Re: [PATCH] usb: chipidea: udc: reject non-control requests while controller is suspended

From: Alan Stern

Date: Wed Apr 01 2026 - 10:19:58 EST

On Wed, Apr 01, 2026 at 06:45:24AM +0000, Andreea.Popescu@xxxxxxxxxxx wrote:
> On Tue, Mar 31, 2026 at 12:21:45PM +0000, Andreea.Popescu@xxxxxxxxxxx wrote:
> >> When Linux runtime PM autosuspends a ChipIdea UDC that is still
> >> enumerated by the host, the driver gates the PHY clocks and marks
> >> the controller as suspended (ci->in_lpm = 1) but deliberately leaves
> >> gadget.speed unchanged so upper-layer gadget drivers do not see a
> >> spurious disconnect.
> >>
> >> The problem is that those same drivers may continue to call
> >> usb_ep_queue() during the autosuspend window. _hardware_enqueue()
> >> silently adds the request to the endpoint queue and returns 0, but
> >> hw_ep_prime() cannot succeed with gated clocks, so the completion
> >> interrupt never fires. The request — and its backing buffer — is
> >> permanently lost. The caller sees a successful return and never
> >> frees the buffer.
> >Won't the request complete normally after the gadget is resumed, or
> >abnormally after a reset, disconnect, or shutdown? Either way, it
> >wouldn't be lost permanently.
> >
> >Alan Stern
> Thank you very much for the review!
> On "complete normally after resume":
> This would be true only if the runtime-resume path reprimed the pending endpoints. It does not. ci_controller_resume() clears PORTSC_PHCD and ci->in_lpm, restoring the PHY, but it performs no endpoint repriming. The TD that was enqueued during the suspended window has its DMA node linked in hwep->qh.queue and the QH's td.next is written, but the OP_ENDPTPRIME write inside hw_ep_prime() was a no-op against gated clocks.

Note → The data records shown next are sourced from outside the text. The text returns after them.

DFT results

| Compound | System | Theory | Remark | Result |
|---|---|---|---|---|
| STHs (O-O peroxide defect, q = +2) in a-Ga-Zn-O (Ga/Zn = 1/1) | on atoms up to a few Å from an O site at the VB top, whose original bonds to Zn measured 1.89, 1.90 and 1.91 Å, Fermi level at the CB bottom, compared with the defect-free film | DFT-r2SCAN | a learned potential made the glass; not checked against measurements, and a related check on crystals missed; one site in one model; the holes would rather be in the valence band | energy required to form the defect in charge state +2 4.28 eV |
| NH2NH/Ir(111) adsorption system | - | RPBE//rev-vdW-DF2 | the same calculation in rev-vdW-DF2 missed its lab check | E_f (vs. NH3(g), H2(g)) 1.41 eV |
| adsorbed SiH3SiHSiH3 on silicon-terminated MoSi2(10-11) (hexagonal polymorph) | - | optB88-vdW//rev-vdW-DF2 | the same calculation in rev-vdW-DF2 missed its lab check; some starts fell apart, so it may be short-lived | E_f (vs. SiH4(g), H2(g)) -1.00 eV |
| CH2CH2OH adsorbed on Co(0001) | - | optB88-vdW//rev-vdW-DF2 | the same calculation in rev-vdW-DF2 missed its lab check | formation energy referenced to gas-phase CH4, H2O and H2 1.68 eV |
| Ru(tmm)(CO)2 adsorbed on Ru(10-15) | tmm: trimethylenemethane | r²SCAN+rVV10//rev-vdW-DF2 | the same calculation in rev-vdW-DF2 missed its lab check | formation energy ΔE_f with respect to solid ruthenium and gaseous CH4, H2O and H2 4.31 eV |
| Mo(CH3NCH2)/Mo(110) adsorption system | - | r²SCAN+rVV10//rev-vdW-DF2 | the same calculation in rev-vdW-DF2 missed its lab check | formation energy ΔE_f with respect to solid molybdenum and gaseous CH4, NH3 and H2 1.94 eV |
| hydrogen interstitial near the heterointerface of an amorphous HfO2 film on amorphous In3GaZn2O8 | depth 2.9 Å in a-HfO2 from interface 2, 1 O bonds at charge +1, 2 Hf + 1 Zn bonds at charge -1, Fermi level at the a-In3GaZn2O8 valence-band maximum, referenced to H2 molecules | DFT-HSE06 | one site in one model; its depth differs with its charge; not checked against measurements | formation energy of the -1 charge state 4.16 eV |
| oxygen interstitial near the heterointerface of an amorphous HfO2 film on amorphous InGaZn4O7 | depth 1.2 Å in a-HfO2 from interface 1, 2 O bonds at charge +2, 2 Hf + 1 Zn bonds at charge -2, Fermi level at the a-InGaZn4O7 valence-band maximum, referenced to O2 molecules | DFT-r2SCAN | one site in one model; not checked against measurements | formation energy of the +1 charge state 0.64 eV |
| Co(cyclo[C(CHCH3)CHCHCHCH]) adsorbed on Si-terminated CoSi2(111) | - | r²SCAN+rVV10//rev-vdW-DF2 | the same calculation in rev-vdW-DF2 missed its lab check | formation energy E_f with respect to solid cobalt and gaseous CH4 and H2 6.31 eV |
| Hf(N(CH3)2)Cp adsorbed on Hf/N-terminated HfN(100) | - | RPBE//rev-vdW-DF2 | the same calculation in rev-vdW-DF2 missed its lab check; the program warned about an electronic state | formation energy ΔE_f with respect to solid hafnium and gaseous CH4, NH3 and H2 7.36 eV |
| Si4O5N2/Si(001) interface with a nearby oxygen vacancy | 2.7 Å from interface 2 on the amorphous Si4O5N2 side, bonded to 2 Si atoms, E_F at the valence-band top of Si, relative to molecular O2 | DFT-HSE06 | one site in one model; not checked against measurements | formation energy of the +1 charge state 6.47 eV; formation energy of the 0 charge state 5.87 eV |
| O_i defect in amorphous In-Zn oxide, cation ratio In:Zn = 1:2 | at a site where it rests at charge 0 as a peroxide ion, with O bonded to In at 2.23 Å, In at 2.32 Å, and O bonded to In at 2.19 Å, In at 2.29 Å, In at 2.41 Å, Fermi level at the conduction band minimum, against ½O2 | HISS | a learned potential made the glass; not checked against measurements, and a related check on crystals missed; a single hole may be bound too weakly; one site in one model | energy required to form the defect in charge state -1 0.00 eV |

After resume the controller has no knowledge of that TD — the ENDPTPRIME/ENDPTSTAT bits are clean — so it never processes it. The request is not picked up automatically.
> A subsequent request on the same endpoint would be appended to the existing TD chain via the "non-empty queue" branch of _hardware_enqueue(), which does not issue a fresh prime either; it relies on the hardware already being active on that endpoint. Since the first prime was lost, that chain never becomes active.

Okay. Then surely the appropriate way to fix the problem is to change
the runtime-resume path so that it _does_ reprime the pending endpoints.

Alan Stern